2–5 Jun 2026
Europe/London timezone

Mother/ Nature: An Intersectional Analysis of the Physical and Psychological Degradation of Marginalised Women and their Environments through Anthropocentric Practices and Discourses surrounding Nuclear Testing and Industrial Pollution.

3 Jun 2026, 15:00

Description

This paper argues that nuclear testing and nuclear waste constitute acute, intersectional, and complex forms of patriarchal violence. It does so through comparing government discourses surrounding the justification of nuclear testing in the Pacific Islands and industrial pollution in Northamptonshire. Both led to issues of infertility, miscarriage, and children born with birth defects. It proposes a new theoretical framework called ‘Interkincentrism’, which builds upon existing frameworks of intersectionality, incorporating indigenous epistemologies to highlight the ways in which marginalised women have doubly suffered - both physically and psychologically - from anthropocentrism.
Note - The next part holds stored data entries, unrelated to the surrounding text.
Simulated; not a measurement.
{"formula": "CsBaLaCl6", "space_group": "P-31c", "property": "spin–orbit splittings at the band edges", "method": {"name": "r²SCAN with spin–orbit coupling", "program": "dft", "known_error": "In our tests on 11 semiconductors with no atom heavier than tellurium, r²SCAN's split-off energies were typically 5% under the measured ones (in Carrier and Wei, arXiv:cond-mat/0403409), while its gaps are usually too narrow, and its spin splittings have had only one test against measurement (Sakano et al., arXiv:1205.3005)."}, "notes": ["The bands, and so the gap, were made self-consistent with spin–orbit coupling, with no atom moved.", "The crystal has an inversion, which with time reversal keeps every level twofold, so no band's spins are split.", "Coordinates of k are in the reciprocal axes of the conventional cell.", "The remaining notes are on the crystal's structure and ground state.", "The gap of a halide in r²SCAN+rVV10 is typically 25 to 35% too narrow, by our tests."], "values": {"r²SCAN_gap_without_the_coupling_eV": 5.33, "r²SCAN_gap_with_the_coupling_eV": 5.26, "valence_top_at": "near k = (0.5, −0.25, 0.33)", "conduction_bottom_at": "M", "valence_spin_splitting_meV": 0, "valence_spin_splitting_coefficient_α_eV_Å": 0, "conduction_spin_splitting_meV": 0, "conduction_spin_splitting_coefficient_α_eV_Å": 0}, "structure": {"cell": {"a": 7.902, "c": 13.041}, "sites": [["Cs", "2b", 0, 0, 0], ["Ba", "2c", "1/3", "2/3", 0.25], ["La", "2d", "2/3", "1/3", 0.25], ["Cl", "12i", 0.0251, 0.3887, 0.6311]], "relaxed_in": "r²SCAN+rVV10", "starting_structure": "a calculated one from the Alexandria database"}, "ground_state": {"method": "r²SCAN+rVV10", "program": "dft", "energy_above_hull_meV_per_atom": 125, "magnetic_order": "none"}, "notes_on_the_results": {"notes": ["Without the coupling, neither edge is a threefold level that lies clear of the other bands, so no split-off energy is given."]}, "run_times": {"this_property": ["r²SCAN single point, 2 runs (18 atoms): 16 s (18 k-points) and 38 s (75 k-points) on 4 vCPUs (Intel Xeon).", "r²SCAN single point with band energies, 3 runs (18 atoms, 18 k-points): from 14 s (bands at 15 k-points) to 23 s (bands at 27 k-points) on 16 vCPUs (Intel Xeon), summing to 60 s.", "r²SCAN+SOC single point with band energies (18 atoms, 18 k-points, with a search for the band edges over many further k-points): 11 s on 16 vCPUs (AMD EPYC).", "Together these used 23 vCPU-minutes."]}}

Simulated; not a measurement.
{"formula": "Y4Pd2In5", "space_group": "P2/m", "property": "orbital make-up of the electronic states", "method": {"name": "r²SCAN, with Löwdin's projections of the states", "program": "our DFT code", "known_error": "In our tests on 61 crystals, our DFT code and VASP agreed within 0.05 eV on a centre and 1 point on a share nine times in ten, but another choice of orbitals often changes a share by 10 to 60% of itself, and typically moves a centre by 0.1 eV, or by 0.3 for an early metal's d and 0.7 for a metal's p."}, "notes": ["Our DFT code projects the states on free atoms' orbitals, made orthogonal by Löwdin's method, and our own script averages over energy, so counts and shares are approximate.", "A shell's centre is the mean energy of the middle 80% of its filled states, over all its element's atoms, and its marks are the means around their 10% and 90% points. Its count includes its share of the bonds, so a formally empty shell has one too.", "Energies are from the Fermi level, and states are counted down to −12 eV, or −17 for Y 4d, In 5s and In 5p. A shell may have gaps between its marks, so its centre is a mean and needn't be a level. Weight in a distant band can pull a mark far out, and the centre too.", "Densities of states are of both spins, and are converged to about 5%, except beside narrow peaks and in dips. Those at the Fermi level are averaged over about 0.1 eV, so beside a steep edge they take in its tail.", "The rest of the states lies in shells that aren't named, such as most elements' outer s, or in no orbital, as between the atoms. Most metals' empty p shells aren't projected on, so their neighbours' counts and shares take in part of that weight.", "The d shell of Y is wide enough to take in part of the neighbours' states, so its weight in the filled states and at the Fermi level can be too high.", "These states are calculated without spin–orbit coupling, which would split In 5p."], "values": {"filled_shells": {"Y 4d": {"electrons_per_atom": 2.0, "centre_eV": -2.22, "lower_mark_eV": -5.3, "upper_mark_eV": -0.3}, "Pd 4d": {"electrons_per_atom": 9.3, "centre_eV": -3.55, "lower_mark_eV": -4.4, "upper_mark_eV": -2.5}, "In 5s": {"electrons_per_atom": 1.1, "centre_eV": -5.6, "lower_mark_eV": -7.8, "upper_mark_eV": -2.3}, "In 5p": {"electrons_per_atom": 2.2, "centre_eV": -2.36, "lower_mark_eV": -6.1, "upper_mark_eV": -0.5}}, "states_at_the_fermi_level_per_eV_per_atom": 0.57, "mean_states_per_eV_per_atom_in_ranges_from_the_fermi_level": {"−1.5 to 0 eV": 0.56, "−0.3 to 0 eV": 0.52, "0 to 0.3 eV": 0.61, "0 to 1.5 eV": 0.54}, "shares_at_the_fermi_level_percent": {"Y 4d": 52, "In 5p": 32, "Pd 4d": 3, "In 5s": 3, "the rest": 10}, "states_at_the_fermi_level_per_eV_per_atom_of_its_element": {"Y 4d": 0.81, "Pd 4d": 0.11, "In 5s": 0.04, "In 5p": 0.4}}, "structure": {"cell": {"a": 7.672, "b": 3.604, "c": 9.72, "beta": 94.47}, "sites": [["Y", "2m", 0.2686, 0, 0.5586], ["Y", "2m", 0.3249, 0, 0.139], ["Pd", "2n", 0.4292, 0.5, 0.3621], ["In", "1b", 0, 0.5, 0], ["In", "2n", 0.0489, 0.5, 0.3167], ["In", "2n", 0.3233, 0.5, 0.8465]], "relaxed_in": "r²SCAN", "starting_structure": "a calculated one from the Alexandria database"}, "ground_state": {"method": "r²SCAN", "program": "our DFT code", "energy_above_hull_meV_per_atom": 67, "magnetic_order": "none"}, "notes_on_the_results": {"notes": ["Within 1.5 eV of the Fermi level the density of states, per eV and atom and averaged over about 0.1 eV, is highest (0.68) at +1.25 eV. Within 1.5 eV of the Fermi level it is lowest (0.39) at the upper end of that range."]}, "run_times": {"this_property": ["Our DFT code, r²SCAN single point with density of states (11 atoms, 200 k-points, 1,134-point k-mesh for the density of states): 69 s on 16 vCPUs (Intel Xeon)."]}}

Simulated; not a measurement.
{"formula": "Rb2HgF4", "space_group": "I4/mmm", "property": "electronic permittivity and Born charges", "method": {"name": "HSE06 perturbation theory, with the ions held, on the structure from r²SCAN", "program": "dft", "known_error": "In our tests of HSE06 on 19 crystals without moments, the electronic permittivity was typically 2% from the measured one, and at worst 35% too low."}, "notes": ["The indices and the reflectance, at normal incidence, hold well below the gap and above the vibrations, and the polarisability is by Clausius and Mossotti's relation. A single permittivity is a mean over directions, and the single index and the reflectance follow from the mean electronic permittivity. The principal indices are listed lowest first, and the birefringence is their spread.", "Tensors have x along a and y in the plane of a and b, and a Born tensor is that of the atom at its site's listed position, with a row for each direction of the field. An element's sites are numbered in the structure's order.", "The structure's stability wasn't tested in HSE06.", "The values leave out spin–orbit coupling.", "The remaining notes are on the crystal's structure and ground state.", "A real form can lie above another if it is made at high pressure or temperature. DFT can also misrank two forms, as r²SCAN puts rutile above anatase, and hcp Co above bcc.", "The gap of a halide in r²SCAN is typically 25 to 35% too narrow, by our tests.", "With spin–orbit coupling a gap in r²SCAN is usually too narrow, so it needn't be nearer the real one than the gap without."], "values": {"electronic_permittivity": 2.24, "refractive_index": 1.5, "principal_refractive_indices": [1.484, 1.501, 1.501], "birefringence": 0.017, "reflectance_below_the_gap": 0.039, "electronic_polarisability_Å3_per_formula_unit": 10.1, "electronic_permittivity_tensor": [[2.25, 0, 0], [0, 2.25, 0], [0, 0, 2.2]], "born_charges_e": [{"site": "Rb", "mean": 1.22, "tensor": [[1.17, 0, 0], [0, 1.17, 0], [0, 0, 1.32]]}, {"site": "Hg", "mean": 2.47, "tensor": [[2.56, 0, 0], [0, 2.56, 0], [0, 0, 2.28]]}, {"site": "F1", "mean": -1.28, "tensor": [[-0.98, 0, 0], [0, -2.06, 0], [0, 0, -0.8]]}, {"site": "F2", "mean": -1.18, "tensor": [[-0.93, 0, 0], [0, -0.93, 0], [0, 0, -1.66]]}]}, "structure": {"cell": {"a": 4.582, "c": 13.748}, "sites": [["Rb", "4e", 0, 0, 0.3594], ["Hg", "2a", 0, 0, 0], ["F", "4c", 0, 0.5, 0], ["F", "4e", 0, 0, 0.1631]], "relaxed_in": "r²SCAN", "starting_structure": "a calculated one from the Materials Project"}, "ground_state": {"method": "r²SCAN", "program": "dft", "energy_above_hull_meV_per_atom": 6, "magnetic_order": "none"}, "notes_on_the_results": {"notes": ["The remaining notes are on the crystal's structure and ground state.", "The crystal lies 6 meV per atom above another structure of this formula, one from our own calculations in space group Cmce."]}, "run_times": {"this_property": ["HSE06 single point (7 atoms, 32 k-points): 6 s on 16 vCPUs (AMD EPYC).", "HSE06 DFPT permittivity and Born charges with their ground state (7 atoms, 32 k-points, further k-points of its own for the field's response): 29 s on 16 vCPUs (AMD EPYC).", "Together these used 9.3 vCPU-minutes."]}}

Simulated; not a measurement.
{"formula": "EuBe3O4", "space_group": "P-62c", "property": "Mössbauer parameters", "of": {"nucleus": "151Eu"}, "method": {"name": "r²SCAN", "program": "dft", "known_error": "In our tests its isomer shifts missed 26 measured ones by 1.3 mm/s on average, of a range of 14."}, "notes": ["The parameters are for atoms at rest. Velocities are for the γ ray of 21.54 keV. The coupling is eQVzz, for the ground level's tabulated quadrupole moment Q of +903 mb (Stone, IAEA, INDC(NDS)-0833, 2021).", "The isomer shift is against EuF₃, from the density at the nucleus by a straight line that is fitted to the measured shifts of 26 sites. It spreads the shifts of Eu(II) about half as widely again as they are measured. For Eu(III) it has held only in oxides and a fluoride. Beside Cl and Br, r²SCAN left that ion partly divalent, and its shift 4 mm/s too low. We haven't compared this nucleus's calculated couplings with measured ones.", "Spin–orbit coupling is left out, which can move the gradients at and beside Eu. In our tests it moved some heavy elements' by next to nothing, and Bi's in Bi₂Se₃ by over half.", "The gradients are those of the magnetic state, whose order, uneven filling of the orbitals or slight distortion can give a site a gradient or an asymmetry that the structure's symmetry forbids.", "The remaining notes are on the crystal's structure and ground state.", "r²SCAN can make the volume of a compound of divalent Eu 5% too small.", "r²SCAN puts europium's filled 4f states too high, so the real gap may be much wider than r²SCAN's.", "r²SCAN can choose the wrong magnetic order, or give one to a crystal that really has none."], "caution": "The crystal's structure or ground state is in some doubt; see the notes after the results.", "structure": {"cell": {"a": 4.574, "c": 8.908}, "sites": [["Eu", "2c", "1/3", "2/3", 0.25], ["Be", "2a", 0, 0, 0], ["Be", "4f", "1/3", "2/3", 0.571], ["O", "2d", "2/3", "1/3", 0.25], ["O", "6g", 0.3355, 0, 0]], "relaxed_in": "r²SCAN", "starting_structure": "a calculated one, made by putting other elements into a structure from the Materials Project or the Crystallography Open Database and relaxing it with the learned potential PET-OMat"}, "values": {"sites": {"Eu": {"isomer_shift_mm_per_s": -13.0, "quadrupole_coupling_mm_per_s": -11.88, "Vzz_1e21_V_per_m2": -9.45, "asymmetry": 0, "Vzz_axis": "along c (towards a neighbouring Be)"}}}, "ground_state": {"method": "r²SCAN", "program": "dft", "energy_above_hull_meV_per_atom": 25, "magnetic_order": "ferromagnetic", "kind_of_order_is_decided_in_this_method": false}, "notes_on_the_results": {"notes": ["No hyperfine field is given, since in our tests at Eu and Gd its contact part was 3 to 8 times the whole measured field.", "The remaining notes are on the crystal's structure and ground state.", "The magnetic order is undecided, since the lowest states are too close to rank with confidence.", "The gap depends on the order: in r²SCAN and on the same k-points, another state, with opposed spins and no net moment, has a gap that is 0.07 eV wider."]}, "run_times": {"this_property": ["r²SCAN single point with electric field gradients (16 atoms, 384 k-points, spin-polarised): 94 s on 4 vCPUs (Intel Xeon)."]}}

This dual suffering must be examined through a Kincentric lens that considers both women and nature in unison with one another. The dominant narratives, social hierarchies, and dichotomies by systemic oppressors have facilitated transgenerational violence, subjugation, and silencing of the marginalised ‘subaltern’ from society (Spivak, 1988, 28). As many environmentalists have noted, these systems have worked simultaneously to both commodify and destroy the Earth, apparently for the sake of human progress. This anthropocentric way of thinking is heavily dependent on similar dichotomies that view humans as subjects and nature as an object. Drawing on Spivak (1988), the paper analyses the extent to which anthropocentric discourses silenced or excluded women’s suffering and highlights the inherently patriarchal nature of these practices. Through inter-textual analysis, it identifies key themes within these narratives such as ‘rationality’ or ‘civilizationist’ dichotomies, obstetric violence, and the omission of women from both scientific research and the political sphere. Through its case studies, the paper demonstrates the harmful, complex, specific effects of systemic anthropocentric misogyny in discourse and the catastrophic effects it has for marginalised women’s mental and physical wellbeing.